Exercise text:
>>>>>
Monday, September 12, 2022

The Duck Test

Sabine Hossenfelder is best known for her popular youtube physics channel, which has over half a million subscribers. She is noted for being strongly opinionated on questions of physics and cosmology, which adds to the appeal of her channel. She regards a lot of speculative hypotheses by other physicists to be ascientific since they are not provable or disprovable even in principle. Many are just “modern creation myths written in the language of mathematics.” Regarding the multiverse she says “such copies are both unobservable and unnecessary to explain what we can observe.” This is not to say the idea is wrong, she adds, just that it has more in common with faith than science.
<<<<<
Exercise aim: According to the Duck Test text, what does Sabine Hossenfelder say the idea of the multiverse has more in common with than science?

Data shown:
>>>>>
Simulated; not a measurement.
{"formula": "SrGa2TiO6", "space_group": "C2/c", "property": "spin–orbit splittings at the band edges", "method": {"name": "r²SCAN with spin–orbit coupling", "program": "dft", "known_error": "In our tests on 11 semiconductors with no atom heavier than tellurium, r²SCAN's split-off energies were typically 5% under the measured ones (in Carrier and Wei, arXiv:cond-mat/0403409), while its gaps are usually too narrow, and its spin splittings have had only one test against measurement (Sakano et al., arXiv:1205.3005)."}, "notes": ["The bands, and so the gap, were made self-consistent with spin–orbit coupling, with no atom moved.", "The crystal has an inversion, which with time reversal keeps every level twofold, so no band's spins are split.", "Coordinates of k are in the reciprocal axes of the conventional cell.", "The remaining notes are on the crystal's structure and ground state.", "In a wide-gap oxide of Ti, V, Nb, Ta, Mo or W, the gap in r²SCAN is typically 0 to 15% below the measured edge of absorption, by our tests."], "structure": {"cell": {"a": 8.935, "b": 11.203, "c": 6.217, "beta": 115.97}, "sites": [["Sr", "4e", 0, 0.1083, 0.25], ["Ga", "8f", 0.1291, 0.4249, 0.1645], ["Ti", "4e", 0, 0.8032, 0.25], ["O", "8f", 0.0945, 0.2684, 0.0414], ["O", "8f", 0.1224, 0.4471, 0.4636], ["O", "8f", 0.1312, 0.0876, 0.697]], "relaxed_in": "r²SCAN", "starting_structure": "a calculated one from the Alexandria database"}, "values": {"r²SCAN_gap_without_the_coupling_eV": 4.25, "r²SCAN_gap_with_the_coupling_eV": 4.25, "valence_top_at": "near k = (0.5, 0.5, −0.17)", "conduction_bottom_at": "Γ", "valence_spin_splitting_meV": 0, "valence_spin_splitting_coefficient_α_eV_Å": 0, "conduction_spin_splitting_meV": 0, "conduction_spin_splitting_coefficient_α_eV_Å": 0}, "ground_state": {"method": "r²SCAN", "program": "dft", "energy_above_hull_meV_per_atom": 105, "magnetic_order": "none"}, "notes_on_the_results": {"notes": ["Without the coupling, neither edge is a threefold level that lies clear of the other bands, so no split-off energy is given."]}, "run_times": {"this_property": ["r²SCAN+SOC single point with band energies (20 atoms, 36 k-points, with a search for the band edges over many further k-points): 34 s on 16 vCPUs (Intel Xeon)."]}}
<<<<<
Task result: Faith.